Velvety blend of roasted peppers and sweet potatoes delivers comfort and rich nutrients.

# What You'll Need:

→ Vegetables

01 - 2 large red bell peppers, halved and seeded
02 - 2 medium sweet potatoes, peeled and diced
03 - 1 medium yellow onion, chopped
04 - 2 garlic cloves, minced
05 - 1 medium carrot, peeled and diced

→ Liquids

06 - 4 cups vegetable broth
07 - 1 tablespoon olive oil

→ Seasonings

08 - 1 teaspoon smoked paprika
09 - 1/2 teaspoon ground cumin
10 - 1/2 teaspoon dried thyme
11 - Salt and freshly ground black pepper, to taste

→ Garnish (optional)

12 - 2 tablespoons coconut cream or sour cream
13 - Fresh coriander or parsley, chopped

# How-To Steps:

01 - Preheat oven to 425°F. Place red pepper halves skin side up on a parchment-lined baking sheet and roast for 20 minutes until skins blister and blacken.
02 - Transfer roasted peppers to a bowl, cover with plastic wrap, and let steam for 10 minutes. Peel off and discard skins, then chop the flesh.
03 - Heat olive oil in a large pot over medium heat. Add onion, carrot, and sweet potatoes and sauté for 5 minutes until softened.
04 - Stir in minced garlic, smoked paprika, ground cumin, and dried thyme.
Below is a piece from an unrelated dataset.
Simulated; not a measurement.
{"formula": "Na5Y4Si4O16F", "space_group": "I-4", "property": "electric field gradients and quadrupole couplings", "method": {"name": "r²SCAN", "program": "dft", "known_error": "In our tests on 74 crystals, 83 quadrupole couplings of various elements lay typically 10% from the measured ones, and within 25% four times in five, though small ones can be far off."}, "notes": ["The gradients are for atoms at rest. Vzz is the tensor's principal value of largest size. A coupling is the size of eQVzz/h, for the isotope's tabulated quadrupole moment Q (Stone, IAEA, INDC(NDS)-0833, 2021). A site's number counts its element's sites in the structure's order.", "The remaining notes are on the crystal's structure and ground state.", "The gap in r²SCAN is typically 20 to 30% too narrow, by our tests."], "values": {"sites": {"Na1": {"Vzz_1e21_V_per_m2": -0.08, "asymmetry": 0.0, "Vzz_axis": "along c (towards a neighbouring F)", "isotope": "23Na", "quadrupole_coupling_size_MHz": 0.201, "highest_NQR_line_MHz": 0.1}, "Na2": {"Vzz_1e21_V_per_m2": -1.13, "asymmetry": 0.45, "Vzz_axis": "towards a neighbouring O", "isotope": "23Na", "quadrupole_coupling_size_MHz": 2.84, "highest_NQR_line_MHz": 1.47}, "Y": {"Vzz_1e21_V_per_m2": -6.08, "asymmetry": 0.41}, "Si": {"Vzz_1e21_V_per_m2": 1.22, "asymmetry": 0.27}, "O1": {"Vzz_1e21_V_per_m2": 3.8, "asymmetry": 0.28, "isotope": "17O", "quadrupole_coupling_size_MHz": 2.35, "highest_NQR_line_MHz": 0.696}, "O2": {"Vzz_1e21_V_per_m2": 4.0, "asymmetry": 0.35, "isotope": "17O", "quadrupole_coupling_size_MHz": 2.47, "highest_NQR_line_MHz": 0.725}, "O3": {"Vzz_1e21_V_per_m2": 3.36, "asymmetry": 0.63, "isotope": "17O", "quadrupole_coupling_size_MHz": 2.08, "highest_NQR_line_MHz": 0.584}, "O4": {"Vzz_1e21_V_per_m2": 3.42, "asymmetry": 0.69, "isotope": "17O", "quadrupole_coupling_size_MHz": 2.11, "highest_NQR_line_MHz": 0.588}, "F": {"Vzz_1e21_V_per_m2": -4.22, "asymmetry": 0.0}}}, "structure": {"cell": {"a": 11.556, "c": 5.401}, "sites": [["Na", "2a", 0, 0, 0], ["Na", "8g", 0.0891, 0.3946, 0.489], ["Y", "8g", 0.1154, 0.8177, 0.476], ["Si", "8g", 0.1037, 0.2471, 0.9887], ["O", "8g", 0.0338, 0.2076, 0.741], ["O", "8g", 0.0486, 0.1853, 0.2316], ["O", "8g", 0.1093, 0.3873, 0.0183], ["O", "8g", 0.2036, 0.7638, 0.0667], ["F", "2b", 0, 0, 0.5]], "relaxed_in": "r²SCAN", "starting_structure": "a calculated one from the Materials Project"}, "ground_state": {"method": "r²SCAN", "program": "dft", "energy_above_hull_meV_per_atom": 3, "magnetic_order": "none"}, "run_times": {"this_property": ["r²SCAN single point with electric field gradients (30 atoms, 160 k-points): 14 s on 16 vCPUs (AMD EPYC)."]}}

Cook for 1 minute until fragrant.
05 - Add chopped roasted red peppers and vegetable broth to the pot. Bring to a boil, then reduce heat and simmer for 20 minutes until sweet potatoes are tender.
06 - Remove from heat and use an immersion blender or transfer in batches to a blender to puree the soup until smooth.
07 - Season with salt and pepper to taste. Thin with additional broth if needed for desired consistency.
08 - Ladle soup into bowls and garnish with coconut cream or sour cream and chopped fresh herbs.

# Expert Advice:

01 -
  • It tastes like something you'd pay for at a restaurant, but comes together in under an hour with ingredients you probably already have.
  • The roasting step is where the magic happens—it deepens the pepper flavor so much that you won't miss cream or complicated technique.
  • One pot, one blender, and you've got enough for days of lunches that actually feel nourishing instead of repetitive.
02 -
  • Don't skip the roasting step or try to rush it—raw or lightly cooked peppers taste thin and vegetal, but roasted ones taste like concentrated sweetness and depth.
  • Blend the soup until it's completely smooth, because even small pieces of sweet potato will make it feel grainy rather than silky.
  • Season at the very end, after blending, because the flavors shift as the soup reduces and purées, and what tasted right in the pot might be under-seasoned in the bowl.
03 -
  • Make double and freeze half in portions—defrosted, it tastes like you made it fresh, and some mornings you need that kind of shortcut.
  • The peppers will continue to soften slightly as they cool, so peel them as soon as you can handle the heat; waiting makes the skins stick harder.